This Study analyses the role and contribution of 1st generation (1G) biofuels in decarbonising road transport in France by 2030. Beyond the debate on the more or less decarbonised nature of these fuels, the analysis presents an inventory of the many issues at stake in the upstream production chain, in the light of recent dynamics (origin, availability, agro-environmental and energy balance, etc.) and the regulatory framework specifying the supply of biodiesel and bio-gasoline. It questions the objectives and tools of public policies in place, with regard to the use of 1st generation biofuels in transport between now and the end of the decade.

Read the article online (in French) on the Institut Mobilités en Transition website

Key Messages

  • National biofuel consumption is largely based on imported raw materials (48% for gasoline and 78% for diesel in 2022).
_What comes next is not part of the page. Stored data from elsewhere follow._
r2SCAN run on WMoS4, 2D sheet finished: electron affinity = 4.27 eV
PBE run on MoSSe, 2D sheet finished: electron affinity = 4.07 eV
PBE run on LiCuBr2, 2D sheet, +1% uniaxial strain in its plane, at right angles to a shortest lattice vector, other dimensions held (remark: doubtful: the reference from which the result counts may be unsound) finished: electron affinity = 3.16 eV
HSE06 run on stannic selenide (SnSe2), 2D sheet finished: electron affinity = 5.02 eV
PBEsol run on tungsten(IV) sulfide (WS2), 2D sheet finished: electron affinity = 3.80 eV
revPBE+D3(BJ) run on boron antimonide (BSb), 2D sheet finished: electron affinity = 4.17 eV
PBE run on BiInSTe2, 2D sheet (remark: doubtful) finished: electron affinity = 4.91 eV
HSE06 run on WSeTe, 2D sheet (remark: doubtful) finished: electron affinity = 3.94 eV
HSE06@PBE run on In3GaSe4, sheet, +2% biaxial strain in its plane (remark: doubtful) finished: electron affinity = 4.24 eV
PBE run on lead monosulfide (PbS), 2D sheet finished: electron affinity = 2.83 eV
PBE0@PBE run on PbSnO2, sheet, +2% biaxial strain in its plane (remark: doubtful) finished: electron affinity = 2.65 eV
PBE run on Sb2SeTe2, sheet finished: electron affinity = 4.39 eV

First-principles data

With r²SCAN, we obtain for a Zn atom (bonded to 4 O; 3.93 Å from the defect) at an O vacancy (charge 0; the missing O was bonded to 1 Ga and 2 Zn; nearest metals Ga at 1.6 Å, Zn at 1.7 Å, Zn at 2.1 Å, Zn at 2.9 Å and Ga at 3.0 Å) in amorphous InGaZnO4 of low density (5.24 g/cm³) (remark: not checked against measurements; a learned potential made the glass; includes a lasting rearrangement of the glass; with the core hole its sign may differ) a Zn 1s XPS binding energy shift (initial-state approximation) referenced to the mean of all Zn sites in the defect-free film of -0.08 eV and a Zn 1s binding energy shift in the initial-state approximation, relative to the same atom without the defect of 0.03 eV.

This dependence on imports calls into question the "national sovereignty" argument regularly put forward in debates.
  • The difficulty of establishing the traceability of raw materials generates considerable uncertainty about the full environmental balance and energy rate of return of biofuels, even though these elements are already hotly debated in the context of what is claimed to be better domestic production. The environmental and energy balance of this solution is therefore only partially mastered, compared with other transitional alternatives for road transport.
  • The European directive for renewable energies REDII limits to 7% the share of energy from first-generation biofuels consumed in all transport in each member country. Against this backdrop, and given that the usual fuels distributed at the pump (B7, B10, SP95-E10, etc.) already contain up to 5%, 7% or 10% biofuel by volume, it seems complicated, if not impossible, to significantly develop biofuels with a high incorporation of first-generation biomass (E85 and B100). Yet the French tax framework continues to favor the latter. There is therefore a risk that marketers will gradually withdraw from supplying conventional fuels (B7, B10, etc.). Such a development would have no environmental added value overall, but would generate a loss of tax revenue for the public authorities that the authors estimate at €507 million in 2022.